Two months after running aground, freighter Roger Blough returns to Twin Ports
The freighter Roger Blough was back in the Twin Ports to pick up a load of iron ore pellets this week, a little more than two months after it ran aground in eastern Lake Superior.
The 858-foot Blough, carrying a load of iron ore it picked up in Duluth, ran aground May 27 near Gros Cap Reefs in Whitefish Bay, about 10 miles west of Sault Ste. Marie, Mich. It spent a couple weeks there, as its cargo was offloaded to other vessels.
The Blough was freed and started traveling down the St. Marys River, escorted by a tugboat, on June 11, eventually reaching Bay Shipbuilding in Sturgeon Bay, Wis., for repairs.
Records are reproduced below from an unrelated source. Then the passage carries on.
Relaxed structures: Fd-3m ZnGa2O4(100) on I-42d CuAlTe2(001)

1 cell of ZnGa2O4(100) on 1 of CuAlTe2(001), with [011] along [100]; the film is strained by +2.2% and +2.2% in the plane and −2.7% along its normal. The learned potential PET-MAD placed the film on the substrate, for up to three pairs of terminations. DFT then relaxed up to 6 Å on each side of the interface, with the rest of the substrate held and the rest of the film rigid, and the same atoms of each slab alone.

The interface (7 Al, 7 Cu, 18 Ga, 36 O, 14 Te and 9 Zn atoms), relaxed in r2SCAN+rVV10:
91
Lattice="6.0173 0 0 0 6.0173 0 0 0 53.76" pbc="T T F"
Te 4.414 4.869 6.761
Cu 3.63 3.642 8.759
Al 5.474 5.573 8.853
Te 4.419 1.603 10.122
Te 1.518 4.511 10.08
Al 0.026 3.001 11.627
Cu 2.993 6.016 11.579
Te 1.504 1.451 13.109
Te 4.513 4.566 13.109
Cu 0 0 14.604
Al 3.009 3.009 14.604
Te 4.566 1.504 16.099
Te 1.451 4.513 16.099
Al 3.009 0 17.594
Cu 0 3.009 17.594
Te 1.504 1.558 19.089
Te 4.513 4.459 19.089
Al 0 0 20.584
Cu 3.009 3.009 20.584
Te 4.459 1.504 22.079
Te 1.558 4.513 22.079
Cu 2.869 0.145 23.629
Al 0.032 2.971 23.617
Cu 0.528 5.697 24.411
Te 4.442 4.447 25.052
Te 1.645 1.795 25.21
Te 1.715 5.01 27.44
Al 5.289 3.885 27.553
Ga 5.999 0.673 28.404
O 5.126 2.323 28.359
O 4.749 5.249 28.544
Zn 1.681 3.973 29.739
O 0.065 0.776 30.333
O 3.425 0.813 30.488
Ga 4.69 2.237 30.472
Ga 4.599 5.328 30.486
O 3.368 3.747 30.579
O 0.002 3.767 30.606
Zn 1.75 0.793 31.479
O 4.715 2.439 32.469
Ga 0.17 3.783 32.539
O 4.695 5.122 32.455
O 1.692 2.441 32.586
Ga 3.214 3.76 32.551
O 1.695 5.12 32.564
Zn 4.694 0.771 33.526
Ga 1.687 2.276 34.544
O 0.347 3.777 34.482
O 3.031 3.786 34.483
Ga 1.688 5.284 34.544
O 0.345 0.768 34.608
O 3.03 0.778 34.609
Zn 4.698 3.78 35.557
O 1.683 2.113 36.506
O 1.692 5.446 36.506
Ga 0.184 0.771 36.569
Ga 3.193 0.773 36.57
O 4.692 2.113 36.63
O 4.701 5.445 36.632
Zn 1.687 3.779 37.581
O 0.023 0.778 38.531
O 3.355 0.768 38.53
Ga 4.696 2.276 38.593
Ga 4.696 5.285 38.593
O 0.021 3.787 38.657
O 3.354 3.776 38.657
Zn 1.689 0.772 39.605
O 4.701 2.438 40.555
Ga 0.184 3.781 40.619
Ga 3.193 3.78 40.618
O 4.691 5.122 40.555
O 1.693 2.437 40.68
O 1.684 5.122 40.679
Zn 4.623 0.772 41.621
O 0.345 0.803 42.58
Ga 1.715 2.274 42.638
O 0.359 3.761 42.577
O 3.022 3.776 42.584
Ga 1.701 5.3 42.634
O 3 0.781 42.768
Zn 4.688 3.653 43.628
Ga 0.053 0.799 44.448
O 4.756 5.384 44.624
O 1.552 5.49 44.573
O 4.659 2.017 44.711
O 1.59 2.127 44.686
Ga 3.144 0.785 44.863
Zn 1.124 3.818 45.557
Ga 4.647 5.117 46.546
O 3.265 0.167 46.654
O 0.002 4.17 47.001

The strained slab of Fd-3m ZnGa2O4(100) alone (18 Ga, 36 O and 9 Zn atoms), relaxed in r2SCAN+rVV10:
63
Lattice="6.0173 0 0 0 6.0173 0 0 0 32" pbc="T T F"
O 1.308 2.068 6.591
O 5.253 5.375 6.929
Ga 0.326 0.719 7.028
Zn 1.649 3.187 8.038
Ga 4.664 5.238 8.722
O 3.443 0.744 8.88
O 3.332 3.686 8.906
O 0.074 0.838 8.951
O 5.992 3.648 9.007
Ga 4.663 2.151 9.14
Zn 1.8 0.767 9.95
O 4.679 5.097 10.813
Ga 0.162 3.799 10.945
Ga 3.184 3.81 10.948
O 4.661 2.445 11.004
O 1.696 2.456 11.007
O 1.682 5.12 10.998
Zn 4.685 0.706 11.959
O 0.337 3.783 12.903
O 3.021 3.792 12.904
O 0.335 0.774 13.03
O 3.02 0.784 13.03
Ga 1.677 2.282 12.966
Ga 1.678 5.29 12.966
Zn 4.688 3.786 13.978
O 1.673 2.119 14.928
O 1.682 5.452 14.928
Ga 0.174 0.777 14.991
Ga 3.183 0.778 14.992
O 4.682 2.119 15.052
O 4.691 5.451 15.053
Zn 1.677 3.785 16.003
O 0.013 0.784 16.953
O 3.345 0.774 16.952
Ga 4.686 2.282 17.015
Ga 4.686 5.29 17.015
O 0.011 3.793 17.079
O 3.344 3.782 17.078
Zn 1.679 0.777 18.027
O 4.691 2.444 18.977
Ga 0.174 3.787 19.041
Ga 3.183 3.786 19.04
O 4.681 5.128 18.977
O 1.683 2.443 19.102
O 1.674 5.128 19.101
Zn 4.612 0.778 20.043
O 0.335 0.809 21.002
O 0.349 3.767 20.998
O 3.012 3.782 21.006
Ga 1.705 2.28 21.06
Ga 1.69 5.306 21.056
O 2.99 0.787 21.19
Zn 4.678 3.659 22.05
Ga 0.042 0.805 22.87
O 4.746 5.39 23.046
O 1.542 5.496 22.995
O 4.649 2.023 23.133
O 1.58 2.133 23.108
Ga 3.134 0.791 23.285
Zn 1.114 3.824 23.978
Ga 4.637 5.122 24.968
O 3.255 0.173 25.076
O 6.01 4.176 25.422

The interface (7 Al, 7 Cu, 18 Ga, 36 O, 14 Te and 9 Zn atoms), relaxed in r2SCAN+rVV10:
91
Lattice="6.0173 0 0 0 6.0173 0 0 0 53.76" pbc="T T F"
Te 4.414 4.869 6.713
Cu 3.63 3.642 8.711
Al 5.474 5.573 8.806
Te 1.518 4.511 10.033
Te 4.419 1.603 10.075
Cu 2.993 6.016 11.531
Al 0.026 3.001 11.579
Te 1.504 1.451 13.061
Te 4.513 4.566 13.061
Cu 0 0 14.556
Al 3.009 3.009 14.556
Te 4.566 1.504 16.051
Te 1.451 4.513 16.051
Al 3.009 0 17.546
Cu 0 3.009 17.546
Te 1.504 1.558 19.041
Te 4.513 4.459 19.041
Al 0 0 20.537
Cu 3.009 3.009 20.537
Te 4.459 1.504 22.032
Te 1.558 4.513 22.032
Al 0.057 2.959 23.532
Cu 2.86 0.113 23.552
Te 4.436 4.524 24.907
Te 1.742 1.801 25.127
Cu 0.264 5.954 25.664
Al 3.644 3.465 27.208
Te 1.409 4.897 27.721
O 4.019 1.973 28.143
O 4.444 4.62 28.388
Ga 3.497 0.224 28.5
Zn 4.571 3.178 29.716
O 2.991 0.343 30.388
Ga 1.478 4.785 30.464
O 0.319 0.31 30.586
O 0.226 3.199 30.664
O 2.837 3.228 30.662
Ga 1.578 1.69 30.757
Zn 4.646 0.315 31.579
O 1.563 4.645 32.5
O 1.581 1.961 32.646
Ga 0.066 3.313 32.63
Ga 3.057 3.333 32.618
O 4.57 1.977 32.677
O 4.57 4.655 32.655
Zn 1.557 0.252 33.64
Ga 4.567 1.811 34.635
O 3.227 3.312 34.573
O 5.911 3.321 34.574
Ga 4.567 4.819 34.635
O 3.225 0.303 34.699
O 5.91 0.313 34.7
Zn 1.56 3.315 35.648
O 4.562 1.648 36.597
O 4.572 4.981 36.597
Ga 0.055 0.308 36.661
Ga 3.064 0.307 36.66
O 1.555 1.648 36.722
O 1.564 4.98 36.723
Zn 4.567 3.315 37.672
O 0.218 0.303 38.622
O 2.903 0.313 38.623
Ga 1.559 1.811 38.684
O 0.216 3.312 38.748
O 2.901 3.322 38.749
Ga 1.558 4.82 38.684
Zn 4.569 0.307 39.697
O 1.563 1.973 40.646
O 1.554 4.657 40.646
Ga 0.055 3.315 40.709
Ga 3.064 3.316 40.71
O 4.572 1.972 40.772
O 4.563 4.657 40.77
Zn 1.559 0.307 41.673
O 3.223 0.305 42.738
O 5.913 0.304 42.741
Ga 4.569 1.812 42.735
O 3.227 3.314 42.682
O 5.91 3.314 42.682
Ga 4.568 4.822 42.728
Zn 1.56 3.253 43.745
Ga 0.102 0.311 44.665
Ga 3.015 0.312 44.662
O 4.57 1.606 44.72
O 4.568 5.064 44.689
O 1.558 1.557 44.825
O 1.56 4.983 44.916
Zn 4.572 3.324 45.852
Ga 1.563 3.742 46.625
O 3.182 3.53 47.045
O 5.958 3.545 47.048

The strained slab of Fd-3m ZnGa2O4(100) alone (18 Ga, 36 O and 9 Zn atoms), relaxed in r2SCAN+rVV10:
63
Lattice="6.0173 0 0 0 6.0173 0 0 0 32" pbc="T T F"
O 4.818 1.782 6.737
O 3.785 4.673 6.661
Ga 4.081 0.288 7.06
Zn 4.527 3.325 7.719
O 0.322 0.276 8.844
O 2.905 0.372 8.752
O 0.245 3.347 8.914
Ga 1.503 1.778 8.989
O 2.822 3.298 8.961
Ga 1.601 4.87 8.96
Zn 4.645 0.332 9.897
O 1.539 1.99 10.909
Ga 3.061 3.316 10.91
Ga 0.047 3.353 10.898
O 1.577 4.67 10.895
O 4.572 1.992 10.967
O 4.565 4.678 10.963
Zn 1.558 0.317 11.953
Ga 4.567 1.828 12.933
O 3.227 3.329 12.87
O 5.911 3.338 12.871
Ga 4.568 4.837 12.933
O 3.225 0.32 12.997
O 5.91 0.33 12.997
Zn 1.561 3.332 13.945
O 4.562 1.665 14.895
O 4.572 4.998 14.895
Ga 0.055 0.325 14.959
Ga 3.064 0.324 14.958
O 1.555 1.665 15.019
O 1.564 4.997 15.02
Zn 4.567 3.332 15.97
O 0.218 0.32 16.919
O 2.903 0.33 16.92
Ga 1.559 1.828 16.982
O 0.217 3.329 17.046
O 2.901 3.339 17.046
Ga 1.558 4.837 16.982
Zn 4.569 0.324 17.994
O 1.563 1.99 18.944
O 1.554 4.674 18.944
Ga 0.055 3.332 19.007
Ga 3.064 3.333 19.008
O 4.573 1.989 19.069
O 4.563 4.674 19.068
Zn 1.559 0.324 19.97
O 3.223 0.322 21.036
O 5.913 0.321 21.038
Ga 4.569 1.829 21.032
O 3.227 3.331 20.979
O 5.91 3.331 20.98
Ga 4.568 4.839 21.026
Zn 1.56 3.27 22.043
Ga 0.103 0.329 22.963
Ga 3.015 0.33 22.96
O 4.57 1.623 23.017
O 4.568 5.081 22.986
O 1.558 1.574 23.122
O 1.56 5 23.214
Zn 4.572 3.341 24.149
Ga 1.563 3.759 24.922
O 3.183 3.547 25.343
O 5.958 3.562 25.345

The website boatnerd.com reported that the Blough left Bay Shipbuilding on Saturday night and arrived in Duluth on Monday night.
The Blough picked up a load of iron ore at the CN docks in Duluth on Tuesday, departing during the early evening hours.
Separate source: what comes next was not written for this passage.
Relaxed point defects in InGaSb2 (P-4m2)

Each is one defect in a periodic cell, named by the atoms that it adds and removes. Nearby atoms may have rearranged, and its site needn't be the most stable one. Unless it was free, the lattice is the bulk crystal's, which may come from another functional.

The U.S. Coast Guard and the National Transportation Safety Board have been investigating the cause of the Blough's May 27 grounding.
Canadian National Railway, the owner of the Blough, contracts with Keystone Shipping Co. to operate its lake freighters. Keystone officials told the News Tribune in late May that the company was conducting its own internal investigation into the cause of the grounding.
Messages left with the Coast Guard and Keystone on Tuesday, seeking an update on the status of the investigations, were not returned.